REQUIRED ACTION —
Decide whether each of these statements agrees with the text excerpt about the FrameGraph class below, answering yes or no and quoting the words that decide it.
1. Any FRDGTexture created through FRDGBuilder::CreateTexture is eligible for aliasing.
2. Deferred and forward rendering each need their own FrameGraph class.
3. It took three iterations to produce the FrameGraph class.

TEXT EXCERPT —
----

That’s the full value prop — automatic memory aliasing and automatic barriers from a single FrameGraph class. UE5’s transient resource allocator does the same thing: any FRDGTexture created through FRDGBuilder::CreateTexture (vs RegisterExternalTexture) is transient and eligible for aliasing, using the same lifetime analysis and free-list scan we just built.
✅ What the MVP delivers#
Three iterations produced a single FrameGraph class. Here’s what it does every frame, broken down by phase — the same declare → compile → execute lifecycle from Part I:
addPass runs its setup lambda:• declare reads & writes
• request virtual resources
• version tracking builds edges
• sort — topo order (Kahn's)
• cull — kill dead passes
• scan lifetimes — first/last use
• alias — free-list reuse
• compute barriers
• insert automatic barriers
• call execute lambda
• resources already aliased & bound
Compile cost by step:
| Compile step | Complexity | Algorithm |
|---|---|---|
| Topological sort | O(V + E) | Kahn's — passes + edges |
| Pass culling | O(V + E) | Backward reachability from output |
| Lifetime scan | O(V + E) | Walk sorted passes and their read/write edges |
| Aliasing | O(R log R) | Sort by first-use, greedy free-list scan |
| Barrier computation | O(V + E) | Walk passes and their read/write edges with state lookup |
The graph doesn’t care about your rendering strategy. It cares about your dependencies. Deferred or forward, the same FrameGraph class handles both — different topology, same automatic barriers and aliasing. That’s the whole point.

----

DATA EXCERPTS —

C 11.168 -3.007 5.021
Si 9.365 -9.765 5.056
Si 7.587 -7.275 5.102
Si 28.965 -7.238 5.109
C 7.589 -5.404 5.126
C 28.97 -5.319 5.123
Si 5.828 -4.755 5.184
Si 32.585 -4.723 5.233
C 5.841 -2.869 5.243
Si 7.601 -2.25 5.199
Si 29 -2.142 5.21
C 32.62 -2.82 5.286
Si 2.354 -2.208 5.292
Si 34.432 -2.2 5.335
C 7.613 -0.357 5.295
C 2.434 -0.313 5.369
C 34.514 -0.304 5.432
Si 0.675 0.319 5.392
Si 5.928 0.303 5.368
C 29.143 -0.249 5.473
Si 32.774 0.344 5.477
C 6.1 2.188 5.525
Si 4.334 2.831 5.51
C 32.847 2.228 5.576
C 4.387 4.72 5.566
Si 8.003 5.307 5.636
Si 9.8 2.738 5.687
Si 31.108 2.893 5.661
C 9.797 4.652 5.702
C 31.128 4.766 5.699
C 8.008 7.221 5.662
Si 9.793 7.843 5.729
C 27.591 2.381 5.788
Si 29.372 5.435 5.772
C 13.375 7.229 5.838
C 29.377 7.303 5.782
C 9.787 9.754 5.755
C 25.816 9.782 5.838
Si 11.57 10.386 5.821
C 11.568 12.3 5.846
C 10.244 -0.514 5.9
Si 25.833 2.939 5.909
C 15.191 4.713 5.949
C 25.822 4.802 5.883
Si 13.394 5.324 5.88
Si 24.048 5.406 5.927
C 18.723 7.255 5.928
C 24.042 7.286 5.901
Si 15.155 7.863 5.888
Si 20.494 7.886 5.925
Si 25.816 7.911 5.858
C 15.143 9.759 5.883
C 20.486 9.771 5.908
Si 16.926 10.393 5.906
Si 22.262 10.405 5.888
C 16.93 12.292 5.918
C 22.267 12.293 5.889
Si 15.153 12.913 5.906
Si 20.496 12.916 5.916
C 15.175 14.809 5.935
C 20.516 14.803 5.946
C 11.639 2.154 5.956
C 22.364 2.229 6.011
Si 15.236 2.822 6.032
Si 20.578 2.849 6.033
C 20.531 4.736 5.973
Si 18.746 5.361 5.968
Si 18.751 15.436 5.963
C 18.794 17.332 6.02
C 25.951 -0.287 6.058
Si 22.458 0.337 6.119
C 17.038 2.206 6.059
C 15.398 -0.329 6.244
C 20.713 -0.312 6.168
Si 11.869 0.265 6.203
Si 17.147 0.312 6.188
Si 27.578 0.569 6.15
C 17.268 -17.956 6.347
C 19.054 -2.833 6.315
C 24.432 -2.802 6.341
Si 15.492 -2.218 6.35
Si 20.816 -2.199 6.29
Si 20.836 -17.332 6.351
C 15.552 -15.431 6.444
C 20.886 -15.442 6.405
Si 19.115 -14.807 6.417
C 19.14 -12.913 6.448
Si 20.925 -12.29 6.447
C 17.362 -7.878 6.44
Si 20.915 -7.246 6.439
C 15.563 -5.374 6.428
C 20.897 -5.354 6.398
Si 19.103 -4.728 6.385
Si 24.467 -4.701 6.433
C 13.743 -2.861 6.432
Si 26.2 -2.141 6.357
C 13.805 -12.898 6.525
C 24.501 -12.928 6.469
Si 15.586 -12.282 6.483
C 15.592 -10.401 6.482
C 20.931 -10.398 6.458
C 26.287 -10.406 6.538
Si 12.036 -9.769 6.534
Si 17.369 -9.769 6.459
Si 22.712 -9.766 6.478
C 12.033 -7.89 6.513
C 22.705 -7.862 6.472
Si 15.582 -7.258 6.455
Si 26.281 -7.221 6.545
C 26.278 -5.304 6.511
Si 13.781 -4.753 6.468
Si 10.249 -2.317 6.493
C 10.257 -10.387 6.586
Si 28.07 -9.776 6.604
C 28.065 -7.857 6.627
Si 10.252 -7.282 6.574
C 10.249 -5.411 6.578
C 31.67 -5.347 6.745
Si 8.478 -4.783 6.652
Si 29.895 -4.7 6.693
C 8.486 -2.905 6.691
C 29.931 -2.792 6.734
Si 8.666 0.248 6.747
C 3.216 -2.844 6.82
Si 4.997 -2.221 6.805
Si 31.749 -2.188 6.836
C 5.07 -0.327 6.903
Si 3.324 0.313 6.932
C 31.87 -0.293 6.987
Si 35.42 0.325 6.991
C 3.423 2.202 7.029
Si 30.142 0.36 7.071
C 8.847 2.115 7.145
Si 7.05 2.786 7.093
Si 33.745 2.853 7.122
Si 5.303 5.336 7.12
C 30.2 2.25 7.185
C 7.09 4.684 7.151
Si 32.021 5.387 7.233
Si 7.111 7.855 7.195
Si 28.479 2.985 7.308
C 28.49 4.833 7.325
Si 10.699 5.293 7.277
C 10.691 7.21 7.277
Si 28.486 7.912 7.333
C 12.499 4.683 7.413
Si 26.708 5.429 7.402
C 16.054 7.246 7.438
C 26.708 7.301 7.391
Si 12.473 7.849 7.36
Si 23.153 7.9 7.442
C 12.465 9.753 7.369
C 17.818 9.766 7.447
C 23.149 9.778 7.423
Si 14.249 10.387 7.415
Si 19.597 10.399 7.448
Si 24.925 10.403 7.385
C 14.251 12.292 7.434
C 24.928 12.282 7.38
Si 12.473 12.919 7.4
Si 23.158 12.91 7.426
C 25.001 2.253 7.477
Si 12.525 2.785 7.51
Si 23.222 2.869 7.532
C 17.868 4.726 7.515
C 23.184 4.753 7.481
Si 16.078 5.349 7.483
Si 21.403 5.375 7.501
C 21.385 7.265 7.466
Si 17.829 7.876 7.46
C 19.602 12.293 7.454
Si 17.828 12.914 7.462
C 17.849 14.806 7.492
C 23.172 14.793 7.456
Si 16.082 15.437 7.49
Si 21.409 15.432 7.491
C 16.124 17.336 7.548
Si 25.068 0.356 7.602
C 14.343 2.19 7.579
C 19.711 2.216 7.586
Si 17.919 2.837 7.584
Si 17.921 17.964 7.568
C 17.995 19.86 7.647
C 18.064 -0.321 7.732
C 23.345 -0.299 7.687
Si 19.809 0.322 7.693
Si 18.15 -2.209 7.842
Si 23.495 -2.183 7.845
Si 14.453 0.299 7.757
C 19.928 -17.959 7.876
Si 18.169 -17.326 7.896
C 18.226 -5.364 7.936
Si 16.44 -4.738 7.949
Si 21.778 -4.72 7.931
C 16.396 -2.845 7.888
C 21.731 -2.824 7.851
C 12.665 -0.351 7.851
C 18.214 -15.439 7.951
Si 16.449 -14.801 7.982
Si 21.793 -14.816 7.953
C 16.47 -12.911 8.013
C 21.818 -12.917 7.984
Si 18.253 -12.288 7.991
Si 23.606 -12.297 8.005
C 18.259 -10.401 7.996
C 23.609 -10.398 8.023
Si 14.702 -9.767 8.024
Si 20.038 -9.768 7.994
C 14.694 -7.879 8.003
C 20.03 -7.872 7.98
Si 12.913 -7.262 8.04
Si 18.246 -7.252 7.972
Si 23.594 -7.235 8.015
C 12.894 -5.377 8.024
C 23.581 -5.337 7.973
C 27.205 -2.723 7.967
Si 12.829 -2.233 7.964
Si 12.923 -12.268 8.074
C 12.927 -10.395 8.065
Si 9.363 -9.77 8.133
Si 25.391 -9.767 8.067
C 9.361 -7.896 8.119
C 25.386 -7.851 8.072
Si 11.113 -4.755 8.1
Si 27.188 -4.661 8.054
C 11.067 -2.83 8.107
Si 7.588 -7.273 8.179
Si 28.966 -7.232 8.182
C 7.596 -5.399 8.201
C 28.974 -5.318 8.196
Si 5.837 -4.749 8.26
Si 32.584 -4.725 8.307
C 5.874 -2.855 8.318
Si 7.664 -2.258 8.273
Si 29.044 -2.162 8.284
C 32.626 -2.823 8.372
Si 2.346 -2.208 8.369
Si 34.431 -2.201 8.415
C 7.824 -0.367 8.351
C 2.414 -0.314 8.448
Si 6.025 0.287 8.432
C 34.516 -0.305 8.518
Si 0.664 0.32 8.47
Si 27.632 0.555 8.507
C 29.27 -0.294 8.609
Si 32.766 0.335 8.555
C 6.124 2.174 8.6
Si 4.344 2.819 8.585
C 4.394 4.712 8.643
C 32.843 2.221 8.654
Si 31.097 2.87 8.727
Si 8.001 5.306 8.714
C 8.008 7.22 8.739
Si 9.781 2.725 8.775
C 9.792 4.645 8.78
C 31.124 4.752 8.775
Si 9.793 7.844 8.806
C 9.787 9.753 8.831
C 27.622 2.369 8.869
Si 29.37 5.425 8.856
C 13.376 7.23 8.914
C 29.376 7.298 8.864
Si 25.816 7.909 8.936
C 25.815 9.779 8.917
Si 11.57 10.386 8.898
C 11.569 12.3 8.922
Si 25.851 2.925 8.986
C 15.193 4.713 9.023
C 25.828 4.792 8.958
Si 13.396 5.327 8.954
Si 18.746 5.361 9.047
Si 24.053 5.401 9.004
C 18.722 7.255 9.006
C 24.044 7.283 8.979
Si 15.155 7.863 8.965
Si 20.494 7.885 9.003
C 15.144 9.759 8.96
C 20.486 9.771 8.985
Si 16.926 10.393 8.983
Si 22.262 10.404 8.966
C 16.931 12.292 8.996
C 22.266 12.291 8.967
Si 15.154 12.912 8.983
Si 20.495 12.915 8.994
C 15.176 14.809 9.013
C 20.514 14.802 9.024
Si 18.749 15.436 9.041
C 11.608 2.136 9.052
C 17.041 2.206 9.133
C 22.362 2.23 9.091
Si 15.24 2.823 9.106
Si 20.577 2.849 9.111
C 20.53 4.736 9.052
C 18.789 17.331 9.098
C 26.06 -0.248 9.154
Si 17.152 0.311 9.246
Si 22.448 0.337 9.208
C 15.407 -0.334 9.288
C 20.706 -0.312 9.253
C 17.267 -17.957 9.426
Si 20.837 -17.333 9.427
C 19.052 -2.833 9.396
C 24.449 -2.79 9.416
Si 15.492 -2.221 9.415
Si 20.812 -2.199 9.369
Si 26.227 -2.12 9.425
C 15.551 -15.434 9.522
C 20.887 -15.443 9.482
Si 19.115 -14.807 9.494
C 19.14 -12.913 9.525
C 24.499 -12.925 9.546
Si 20.926 -12.29 9.524
C 20.931 -10.399 9.535
Si 17.369 -9.77 9.535
C 17.362 -7.878 9.517
C 22.704 -7.864 9.549
Si 15.582 -7.258 9.532
Si 20.915 -7.246 9.517
C 15.563 -5.374 9.502
C 20.895 -5.354 9.476
Si 13.782 -4.756 9.54
Si 19.102 -4.729 9.464
Si 24.474 -4.695 9.508
C 13.744 -2.865 9.489
Si 11.793 0.255 9.451
C 13.806 -12.902 9.601
Si 15.586 -12.283 9.559
C 15.592 -10.402 9.557
C 26.287 -10.407 9.615
Si 12.036 -9.769 9.609
Si 22.712 -9.767 9.556
C 12.033 -7.89 9.591
Si 10.252 -7.283 9.642
Si 26.282 -7.222 9.618
C 10.247 -5.414 9.648
C 26.281 -5.303 9.585
C 10.256 -10.387 9.663
Si 28.069 -9.778 9.679
C 28.065 -7.861 9.701
Si 8.475 -4.789 9.74
C 31.671 -5.352 9.822
Si 29.896 -4.71 9.763
C 8.473 -2.916 9.802
C 29.934 -2.807 9.831
Si 10.229 -2.315 9.754
C 3.217 -2.844 9.891
Si 4.999 -2.221 9.874
Si 31.75 -2.191 9.918
C 5.079 -0.326 9.947
Si 3.328 0.312 9.989
Si 8.593 0.262 9.996
C 31.861 -0.296 10.087
Si 35.421 0.324 10.07
C 3.426 2.202 10.103
Si 30.118 0.356 10.151
C 8.812 2.138 10.241
Si 7.036 2.801 10.178
Si 33.744 2.851 10.195
C 7.082 4.694 10.23
Si 5.3 5.341 10.198
C 10.218 -0.506 10.316
C 30.206 2.238 10.271
Si 32.021 5.382 10.305
Si 7.111 7.854 10.272
Si 28.476 2.93 10.392
C 28.485 4.799 10.408
Si 10.701 5.293 10.351
C 10.691 7.21 10.354
Si 12.474 7.847 10.437
Si 28.486 7.913 10.409
C 12.465 9.752 10.446
C 12.504 4.688 10.484
Si 26.711 5.42 10.478
C 16.053 7.245 10.516
C 21.385 7.265 10.544
C 26.71 7.295 10.468
Si 17.828 7.875 10.538
Si 23.153 7.899 10.519
C 17.818 9.765 10.525
C 23.15 9.777 10.5
Si 14.25 10.385 10.492
Si 19.597 10.399 10.526
Si 24.926 10.403 10.462
C 14.252 12.29 10.511
C 19.602 12.293 10.532
C 24.928 12.283 10.456
Si 12.474 12.915 10.475
Si 17.829 12.913 10.54
Si 23.158 12.911 10.501
C 23.172 14.793 10.529
C 25.006 2.262 10.553
Si 12.538 2.795 10.581
Si 23.225 2.869 10.607
C 17.867 4.725 10.593
C 23.185 4.754 10.559
Si 16.077 5.347 10.561
Si 21.404 5.375 10.578
C 17.851 14.805 10.57
Si 16.083 15.436 10.566
Si 21.409 15.432 10.566
C 16.127 17.334 10.628
Si 17.922 17.964 10.647
Si 25.118 0.376 10.659
C 14.359 2.191 10.651
C 19.708 2.215 10.666
Si 17.916 2.835 10.663
C 17.996 19.859 10.73
C 18.046 -0.32 10.814
C 23.376 -0.29 10.752
Si 14.538 0.298 10.819
Si 19.799 0.321 10.774
C 21.736 -2.821 10.926
Si 18.143 -2.208 10.921
Si 23.5 -2.176 10.913
C 12.848 -0.366 10.907
C 19.932 -17.96 10.953
Si 18.171 -17.327 10.972
C 18.215 -15.439 11.028
Si 21.79 -14.812 11.031
C 18.222 -5.363 11.014
C 23.581 -5.338 11.046
Si 16.435 -4.736 11.027
Si 21.779 -4.719 11.006
C 16.385 -2.841 10.967
C 27.197 -2.735 11.047
Si 12.874 -2.26 11.037
Si 16.45 -14.8 11.059
C 16.47 -12.91 11.09
C 21.816 -12.914 11.062
Si 12.924 -12.267 11.149
Si 18.253 -12.287 11.069
Si 23.605 -12.298 11.084
C 12.928 -10.394 11.142
C 18.259 -10.401 11.074
C 23.609 -10.398 11.101
Si 14.707 -9.773 11.101
Si 20.037 -9.768 11.071
Si 25.391 -9.769 11.143
C 14.705 -7.892 11.081
C 20.029 -7.872 11.058
C 25.386 -7.853 11.147
Si 12.93 -7.283 11.118
Si 18.244 -7.252 11.05
Si 23.593 -7.237 11.09
C 12.928 -5.417 11.101
Si 27.183 -4.672 11.126
Si 9.365 -9.766 11.211
C 9.364 -7.888 11.197
Si 11.153 -4.835 11.174
C 11.168 -3.007 11.176
Si 7.587 -7.275 11.258
Si 28.964 -7.247 11.254
C 7.589 -5.404 11.281
C 28.969 -5.336 11.265
Si 5.828 -4.755 11.339
Si 29.013 -2.164 11.345
Si 32.589 -4.731 11.38
C 5.841 -2.869 11.398
Si 7.601 -2.25 11.354
Si 2.354 -2.209 11.447
C 32.631 -2.829 11.453
Si 34.436 -2.203 11.494
C 7.613 -0.357 11.451
C 2.434 -0.313 11.524
Si 0.675 0.319 11.548
Si 5.928 0.303 11.523
C 34.516 -0.308 11.601
Si 32.774 0.335 11.621
C 29.183 -0.28 11.694
C 6.1 2.188 11.68
C 32.846 2.219 11.734
Si 4.334 2.831 11.665
C 4.387 4.72 11.721
Si 9.8 2.738 11.842
Si 31.106 2.877 11.79
Si 8.003 5.306 11.791
C 8.008 7.22 11.817
C 9.797 4.652 11.857
C 31.125 4.754 11.853
Si 29.371 5.43 11.922
C 29.377 7.299 11.937
Si 9.793 7.842 11.884
C 9.787 9.753 11.909
C 27.6 2.356 11.953
C 25.826 4.795 12.039
Si 13.394 5.323 12.035
C 13.375 7.228 11.993
Si 15.155 7.862 12.043
Si 25.817 7.909 12.012
C 15.144 9.757 12.037
C 25.816 9.781 11.993
Si 11.57 10.383 11.974
Si 22.262 10.404 12.044
C 11.569 12.295 11.999
C 22.268 12.293 12.045
C 10.244 -0.514 12.055
C 11.639 2.154 12.111
Si 25.839 2.93 12.062
C 15.191 4.713 12.104
C 20.532 4.735 12.129
Si 18.747 5.361 12.124
Si 24.051 5.403 12.081
C 18.723 7.255 12.083
C 24.044 7.284 12.056
Si 20.494 7.885 12.08
C 20.486 9.771 12.063
Si 16.927 10.391 12.061
C 16.931 12.29 12.073
Si 15.156 12.91 12.059
Si 20.496 12.915 12.072
C 15.178 14.806 12.09
C 20.516 14.803 12.102
Si 18.751 15.436 12.118
C 25.972 -0.282 12.223
C 17.038 2.206 12.214
C 22.367 2.229 12.168
Si 15.236 2.822 12.187
Si 20.579 2.848 12.189
C 18.794 17.331 12.176
Si 22.462 0.338 12.275
Si 27.615 0.539 12.311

----

RESULT —
1. Yes: "any FRDGTexture created through FRDGBuilder::CreateTexture (vs RegisterExternalTexture) is transient and eligible for aliasing"
2. No: "Deferred or forward, the same FrameGraph class handles both"
3. Yes: "Three iterations produced a single FrameGraph class."